The best predictor of how a student will perform in an internship is a work sample test—asking the student to perform the type of work or activity that is typical of what the future mentor will assign. For technical roles in the tech/web industry, such interviews often involve writing code and solving problems in real time.
But work sample interview are often preceded by the ever-dreaded non-technical interview. Every winter, droves of technical college majors encounter the non-technical interview and ask: What exactly is this interviewer evaluating?
Good news. The answer is (or should be): not much.
Strong interviewers at great internships recognize both the need for and the limits of the non-technical interview. We typically use it early in the evaluation process, primarily for social reasons—to introduce you to us and to introduce us to you. Often, both of us have a few, simple questions we’d like to ask each other as we get to know each other a bit.
Ultimately, we don’t use the non-technical interview to tell us if you should get the internship. We need much better interviews—like work sample interviews—to help us make the big decisions.
Instead, we use the non-technical interview as a quick way to eliminate applicants who should not get the internship, as well as a quick way to steer applicants in various directions, based on some of the early indicators we pick up on.
So what types of early indicators am I talking about? In the non-technical interview, we’re looking for a few main things.
1. Basic Communication Skills
My goal is to learn if an applicant can engage in quite basic conversation: listening to a few questions and answering them clearly. Every once in a while, I discover that an applicant cannot meet this basic standard, and it’s important for me to learn that early.
2. Basic Professionalism
This one is related to basic communication skills, but it’s a little more subtle. I’m on the lookout for indications that a student might not have the self-awareness or maturity to meet a base level of professionalism. A few examples: conducting a video interview in a very messy dorm room; insulting team members while describing group project work.
3. Commitment to Our Work and/or Industry
Every once in a while, I’ll speak with a programmer who looks strong but it turns out that, in the long term, she is ultimately interested in working for a completely different type of company or field or industry. Depending on the nature of the internship, that’s not necessarily a blocker—but since most internships support long-term recruiting efforts in some way, it’s important for interviewers to gauge commitment early.
4. A Sense for Strengths and Preferences
This one is quite broad and possibly the most confusing.
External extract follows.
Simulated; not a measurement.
{"material": "amorphous In₂O₃", "defect": "interstitial O", "method": "These results are calculated by density functional theory, in the hybrid HSE06 unless a key names another functional. The film is modelled by 6 periodic cells, with no surface, which were chosen from 8 for a low energy and a wide gap. First the learned potential PET-MAD-S 1.6 quenched them from the melt at about 60 K/ps, with springs to keep hot anions from pairing. r²SCAN then aged each by keeping whichever of over 100 local disturbances lowered it, and r²SCAN+rVV10 relaxed it to zero stress. Plain r²SCAN then relaxed its atoms once more. Each site is a random hollow of a cell. The film only relaxes about the defect, and isn't melted or annealed with it. The search can move the defect by a bond or more, and to another place at each charge. Our plane-wave PAW DFT code relaxed each charge at fixed volume and spin, first in r²SCAN (500 eV) from distorted starts and from the neighbouring charges' structures, and then in HSE06 (450 eV) from the best of those, at the k-point (¼, ¼, ¼), with Γ too for the band edges. Spin–orbit coupling and zero-point motion are left out. Charged cells have Kumagai and Oba's correction, and vertical levels that of Gake et al., both in our own code, with the film's dielectric constants from perturbation theory in r²SCAN, at Γ in one to three of its cells.", "known_error": "In our tests, mostly on vacancies, H and main-group guests in oxides and nitrides, a site's thermodynamic level in HSE06 moved by 0.05 eV in VASP at the same structures (root mean square), by 0.2 in a cell four times as large, and by 0.2 with 60% more starts, which moved a mean of six sites by 0.1. Most hardly moved, and a few by 1 eV or more. Those starts moved HSE06's vertical levels by 0.4 eV, and formation energies in both HSE06 and r²SCAN by 0.2, apart from two sites in Si₃N₄. Where we compared them, HSE06's gaps of such cells lay from about 1.5 eV under measured ones (SiO₂ and AlN) to about 1 over (Nb₂O₅), so whether a level near an edge is in a real film's gap isn't settled.", "check_against_measurements": "In HSE06, eleven vertical levels in amorphous oxides were 0.9 eV from measured absorption, photoemission and detrapping energies (root mean square), which misses our bar of 0.6, though an absorption also has the attraction that these leave out. The error in a change was 1.2 eV, against 2.1 for predicting none. HSE06's thermodynamic levels in two silicate glasses failed against redox potentials in melts: under 80% of pairs were in order, and changes were worse than predicting none. A melt compensates each charge and these cells don't, and the errors follow the defect's charge, by about 1 eV for each unit.", "definitions": "A level is the Fermi level at which two relaxed charges are equal in energy, whatever barrier lies between them. A vertical level keeps the atoms of its first charge, and has no attraction between electron and hole. Each method's edges are its own highest filled and lowest empty levels of the same cell with nothing added. They can be tail states, and they and the film's own traps can lie on the miscoordinated atoms that a fast quench leaves. U is the level at which a charge gains an electron less that at which it loses one. It is given only at sites where every carrier is on or beside the defect, so its mean needn't be the difference of the mean levels. A carrier counts as spread if under about half of it lies in a sphere of 15 atoms' volume. So small a cell can't hold a shallow, hydrogen-like state. A state with no unpaired electron is spin-restricted. Each method has its own state of each charge, which is the lowest that it found, except that one with a spread carrier has to be 0.7 eV lower to count, and one with a carrier trapped elsewhere 0.5 eV. Charges that weren't tried can be lower, as the film itself can trap further carriers. A bond is any contact within 0.45 Å of the covalent radii's sum that no third atom bridges at over 80°. Formation energies have the Fermi level at the method's own valence edge, and exchange atoms with O₂ molecules. They leave out what the glass itself gained, where undoing the defect shows a gain. An atom's spin or share is that in its Voronoi cell.", "charges_tried": ["+1", "0", "−1", "−2"], "site": "1 of 6", "place_angstrom": [5.38, 6.1, 2.29], "the_host_cells_atoms_by_number_of_bonds_in_r2scan": {"In": {"5": 13, "6": 28, "7": 1}, "O": {"3": 12, "4": 51}}, "structure_before_relaxing_made_from_the_r2scan_host": {"lattice_angstrom": [[11.032, 0.12, -0.12], [0.121, 11.403, -0.137], [-0.122, -0.139, 10.785]], "positions_angstrom": {"In1": [1.84, 6.7, 9.29], "In2": [9.65, 4.87, 6.31], "In3": [7.88, 2.33, 7.94], "In4": [6.54, 10.0, 7.52], "In5": [6.27, 4.1, 5.9], "In6": [9.14, 10.82, 5.7], "In7": [10.49, 5.0, 2.98], "In8": [1.48, 9.78, 8.03], "In9": [4.71, 3.44, 9.56], "In10": [9.07, 2.32, 4.21], "In11": [7.63, 8.54, 10.56], "In12": [1.3, 7.07, 5.53], "In13": [3.9, 9.38, 10.35], "In14": [7.4, 5.58, 8.67], "In15": [5.98, 8.79, 2.44], "In16": [9.4, 11.39, 9.0], "In17": [10.43, 6.89, 0.0], "In18": [6.09, 0.4, -0.04], "In19": [8.51, 10.86, 2.52], "In20": [4.2, 5.75, 4.13], "In21": [5.63, 0.68, 4.68], "In22": [3.38, 11.33, 2.55], "In23": [8.11, 2.72, 0.98], "In24": [0.84, 10.87, 4.02], "In25": [10.73, 3.53, 9.24], "In26": [0.56, 1.65, 6.93], "In27": [2.47, 4.25, 6.71], "In28": [9.64, 7.98, 3.02], "In29": [0.61, 9.61, 0.47], "In30": [5.18, 3.11, 2.17], "In31": [4.46, 6.92, 7.6], "In32": [0.08, 1.75, 1.26], "In33": [7.37, 5.61, 2.56], "In34": [3.83, 9.44, 5.34], "In35": [2.07, 2.82, 3.87], "In36": [2.38, 7.63, 2.38], "In37": [2.73, 0.99, 10.05], "In38": [7.23, 7.51, 5.22], "In39": [3.84, 1.33, 7.13], "In40": [9.63, 8.28, 7.76], "In41": [2.28, 4.39, 0.65], "In42": [5.04, 6.34, 0.45], "O43": [11.32, 8.32, 9.04], "O44": [1.25, 2.34, 10.48], "O45": [8.19, 3.18, 5.94], "O46": [7.68, 1.35, 9.94], "O47": [2.03, 0.44, 7.96], "O48": [2.35, 4.81, 4.66], "O49": [10.49, 6.82, 6.45], "O50": [4.59, 5.3, 6.25], "O51": [3.22, 8.25, 8.75], "O52": [1.77, 9.74, 2.3], "O53": [2.76, 11.08, 4.61], "O54": [3.21, 3.07, 8.21], "O55": [5.43, 2.2, 6.05], "O56": [7.74, 0.29, 7.35], "O57": [4.25, 8.27, 1.21], "O58": [9.4, 1.28, 2.34], "O59": [3.17, 7.62, 4.33], "O60": [4.07, -0.02, 0.77], "O61": [2.27, 2.23, 5.83], "O62": [5.77, 9.8, 9.49], "O63": [5.76, 6.7, 9.25], "O64": [0.51, 6.91, 3.53], "O65": [2.31, 6.27, 7.27], "O66": [6.32, 3.76, 8.32], "O67": [4.71, 1.2, 9.24], "O68": [3.56, 5.47, -0.8], "O69": [9.75, 8.83, 0.98], "O70": [7.11, 10.25, 1.09], "O71": [8.75, 7.01, 9.4], "O72": [9.45, 6.16, 1.63], "O73": [8.15, 9.0, 6.35], "O74": [1.39, 7.55, 0.58], "O75": [6.29, 4.51, 0.84], "O76": [9.89, 3.36, 0.29], "O77": [3.86, 2.96, 0.55], "O78": [7.71, 0.51, 4.41], "O79": [5.44, 8.33, 6.4], "O80": [8.49, 3.82, 2.78], "O81": [10.48, 10.32, 7.35], "O82": [6.51, 1.6, 1.68], "O83": [0.45, 3.77, 7.38], "O84": [7.8, 9.0, 3.48], "O85": [1.85, 9.01, 6.16], "O86": [5.81, 4.33, 3.77], "O87": [10.61, 3.81, 4.65], "O88": [10.48, 0.92, 5.24], "O89": [7.49, 5.86, 6.55], "O90": [0.61, 5.17, 10.15], "O91": [10.02, 1.73, 8.23], "O92": [4.06, 1.83, 3.42], "O93": [5.01, 10.98, 6.34], "O94": [8.71, 6.36, 4.12], "O95": [8.34, 9.6, 8.96], "O96": [6.86, 7.3, 1.11], "O97": [2.03, 10.34, 10.03], "O98": [5.9, 6.99, 3.65], "O99": [10.11, 9.96, 3.85], "O100": [1.35, 1.07, 2.79], "O101": [1.04, 3.75, 2.24], "O102": [5.05, 10.3, 3.54], "O103": [3.52, 5.69, 2.01], "O104": [8.98, 4.29, 8.34], "O105": [10.66, 11.5, -0.05], "O106": [5.38, 6.1, 2.29]}}, "gap_in_hse06_ev": 2.2, "gap_in_r2scan_ev": 1.18, "levels": [{"charges": "+1/0", "above_valence_edge_in_hse06_ev": 0.23, "below_conduction_edge_in_hse06_ev": 1.96, "above_valence_edge_in_r2scan_ev": -0.03}, {"charges": "0/−1", "above_valence_edge_in_hse06_ev": 2.55, "below_conduction_edge_in_hse06_ev": -0.36, "above_valence_edge_in_r2scan_ev": 1.55, "notes_on_hse06": ["Here it lies above the conduction edge, so charge −1 is at best metastable."]}, {"charges": "−1/−2", "above_valence_edge_in_hse06_ev": 1.65, "below_conduction_edge_in_hse06_ev": 0.54, "above_valence_edge_in_r2scan_ev": 0.98}, {"charges": "0/−2", "above_valence_edge_in_hse06_ev": 2.1, "below_conduction_edge_in_hse06_ev": 0.09, "above_valence_edge_in_r2scan_ev": 1.26}], "vertical_levels": [{"from_charge": "+1", "to_charge": "0", "above_valence_edge_in_hse06_ev": 2.47, "below_conduction_edge_in_hse06_ev": -0.27, "notes_on_hse06": ["Here it lies within the conduction band."]}, {"from_charge": "−1", "to_charge": "0", "above_valence_edge_in_hse06_ev": -0.02, "below_conduction_edge_in_hse06_ev": 2.21, "notes_on_hse06": ["Here it lies within the valence band."]}, {"from_charge": "−2", "to_charge": "−1", "above_valence_edge_in_hse06_ev": 0.38, "below_conduction_edge_in_hse06_ev": 1.81}], "u_by_charge_in_hse06_ev": {"0": 2.32, "−1": -0.9}, "states_in_hse06": [{"charge": "+1", "unpaired_electrons": 1, "carriers": "on or beside the defect", "lowest_of_the_charges_tried_at_fermi_levels": "below 0.23 eV", "formation_energy_in_hse06_ev": 0.16, "formation_energy_in_r2scan_ev": 0.31, "correction_included_in_hse06_ev": 0.17, "bonds_of_the_added_O": "O at 1.45, In at 2.20, In at 2.28 Å", "O_atoms_that_moved_over_1.2_angstrom_and_may_have_moved_the_defect": 2, "new_bonds_between_anions": ["O80–O106 at 1.45 Å"], "atoms_with_most_spin": [{"atom": "O103", "spin": 0.51, "from_the_added_atom_angstrom": 4.2, "bonds": "In at 2.25, In at 2.26, In at 2.35, In at 2.37 Å"}, {"atom": "O86", "spin": 0.45, "from_the_added_atom_angstrom": 2.8, "bonds": "In at 2.05, In at 2.08, In at 2.12 Å"}], "other_minima": [{"uncorrected_energy_over_this_in_hse06_ev": -0.37, "unpaired_electrons": 1, "carriers": "some trapped elsewhere in the film"}, {"uncorrected_energy_over_this_in_hse06_ev": -0.13, "unpaired_electrons": 1, "carriers": "some trapped elsewhere in the film"}], "unpaired_electrons_tried_in_either_method": [1, 3], "starts": {"HSE06": 3, "r²SCAN": 26}, "largest_force_ev_per_angstrom": 0.02, "relaxed_positions_of_atoms_that_moved_over_0.15_angstrom": {"In7": [11.12, 5.28, 3.28], "In9": [4.62, 3.46, 9.43], "In12": [1.29, 7.16, 5.66], "In17": [10.41, 6.74, 0.12], "In19": [8.4, 11.0, 2.52], "In20": [4.08, 5.9, 4.19], "In22": [3.42, 11.19, 2.5], "In24": [0.8, 10.98, 3.91], "In27": [2.32, 4.31, 6.66], "In33": [7.6, 5.77, 2.46], "In35": [2.36, 2.68, 3.71], "In36": [2.35, 7.79, 2.37], "O48": [1.91, 5.28, 4.82], "O58": [9.34, 1.44, 2.38], "O59": [3.24, 7.78, 4.24], "O61": [2.23, 2.36, 5.71], "O64": [0.53, 7.25, 3.58], "O72": [9.67, 5.92, 1.82], "O75": [6.39, 4.58, 0.97], "O80": [7.82, 3.74, 3.16], "O85": [1.99, 8.99, 6.26], "O86": [3.83, 4.13, 3.21], "O87": [10.33, 3.97, 4.61], "O92": [4.22, 1.56, 3.33], "O94": [8.7, 6.54, 4.12], "O98": [5.94, 6.77, 3.6], "O99": [10.05, 10.11, 3.76], "O103": [3.38, 5.83, 1.93], "O106": [6.49, 3.7, 3.76]}}, {"charge": "0", "unpaired_electrons": 0, "carriers": "on or beside the defect", "lowest_of_the_charges_tried_at_fermi_levels": "above 0.23 eV and below 2.10 eV", "formation_energy_in_hse06_ev": 0.39, "formation_energy_in_r2scan_ev": 0.27, "bonds_of_the_added_O": "O at 1.44, In at 2.21, In at 2.21, In at 2.26 Å", "O_atoms_that_moved_over_1.2_angstrom_and_may_have_moved_the_defect": 1, "new_bonds_between_anions": ["O75–O106 at 1.44 Å"], "other_minima": [{"uncorrected_energy_over_this_in_hse06_ev": 0.7, "unpaired_electrons": 0}], "unpaired_electrons_tried_in_either_method": [0, 2], "starts": {"HSE06": 3, "r²SCAN": 29}, "largest_force_ev_per_angstrom": 0.027, "relaxed_positions_of_atoms_that_moved_over_0.15_angstrom": {"In42": [4.95, 6.5, 0.42], "O66": [6.32, 3.7, 8.14], "O75": [6.73, 4.21, -0.07], "O106": [6.12, 4.75, 1.12]}}, {"charge": "−1", "unpaired_electrons": 1, "carriers": "on or beside the defect", "formation_energy_in_hse06_ev": 2.94, "formation_energy_in_r2scan_ev": 1.82, "correction_included_in_hse06_ev": 0.05, "bonds_of_the_added_O": "In at 2.09, In at 2.09, In at 2.13 Å", "O_atoms_that_moved_over_1.2_angstrom_and_may_have_moved_the_defect": 2, "atoms_with_most_spin": [{"atom": "O75", "spin": 0.59, "from_the_added_atom_angstrom": 2.1, "bonds": "In at 2.18, In at 2.21, In at 2.28 Å"}, {"atom": "O106", "spin": 0.37}], "other_minima": [{"uncorrected_energy_over_this_in_hse06_ev": 0.23, "unpaired_electrons": 1}], "unpaired_electrons_tried_in_either_method": [1], "starts": {"HSE06": 2, "r²SCAN": 25}, "largest_force_ev_per_angstrom": 0.033, "relaxed_positions_of_atoms_that_moved_over_0.15_angstrom": {"In14": [7.38, 5.46, 8.77], "In23": [8.1, 2.82, 0.83], "O66": [6.3, 3.67, 8.04], "O75": [6.87, 4.17, -0.36], "O103": [3.38, 5.79, 2.05], "O106": [5.97, 4.85, 1.35]}}, {"charge": "−2", "unpaired_electrons": 0, "lowest_of_the_charges_tried_at_fermi_levels": "above 2.10 eV", "formation_energy_in_hse06_ev": 4.6, "formation_energy_in_r2scan_ev": 2.8, "correction_included_in_hse06_ev": 0.17, "bonds_of_the_added_O": "In at 2.11, In at 2.16, In at 2.20, In at 2.31 Å", "O_atoms_that_moved_over_1.2_angstrom_and_may_have_moved_the_defect": 2, "other_minima": [{"uncorrected_energy_over_this_in_hse06_ev": 0.49, "unpaired_electrons": 0}], "unpaired_electrons_tried_in_either_method": [0], "starts": {"HSE06": 2, "r²SCAN": 13}, "largest_force_ev_per_angstrom": 0.027, "relaxed_positions_of_atoms_that_moved_over_0.15_angstrom": {"In7": [10.35, 5.11, 3.0], "In20": [4.05, 5.61, 3.98], "In21": [5.8, 0.51, 4.89], "In23": [7.92, 3.05, 0.72], "In24": [0.69, 11.11, 3.76], "In30": [5.13, 2.93, 2.33], "In35": [1.73, 3.08, 3.94], "In36": [2.33, 7.8, 2.4], "In41": [2.44, 4.34, 0.95], "O48": [2.03, 5.09, 4.88], "O51": [3.28, 8.18, 8.91], "O52": [1.7, 9.87, 2.19], "O53": [2.57, 10.93, 4.57], "O55": [5.62, 2.14, 6.25], "O57": [4.25, 8.43, 1.21], "O58": [9.78, 1.03, 2.58], "O65": [2.33, 6.24, 7.44], "O76": [9.81, 3.26, 0.16], "O82": [6.64, 1.71, 1.55], "O85": [2.01, 8.82, 6.36], "O86": [3.38, 3.8, 2.96], "O92": [4.56, 1.39, 3.56], "O100": [1.52, 1.26, 2.73], "O101": [0.76, 3.86, 2.16], "O102": [5.03, 10.11, 3.7], "O103": [3.46, 6.06, 1.9], "O106": [5.94, 4.3, 3.78]}}]}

Imagine things from my perspective—I’m looking at a pipeline of twenty top programming applicants, and I’m aware of various different mentors and projects that they might get paired with. I won’t eliminate an applicant if he or she comes across as particularly introverted, but it’s helpful to observe and note that tendency as I consider who would interview or ultimately mentor him through what types of activities. This part of the non-technical interview is about making sure the rest of the interview process—and, ideally, the actual internship—is as positive of an experience as possible for the applicant.
In other words, the big secret is that there is no big secret. At its core, the non-technical interview is pretty pragmatic, and when I conduct them, they last fifteen to thirty minutes maximum. I keep them short, so we can all move on to the good stuff, like the work sample interviews that’ll show us your skills and potential with a great deal more accuracy—as well as, ideally, give you a great glimpse into the nature of the gig so you can decide, for your part, whether we’re the right fit for you.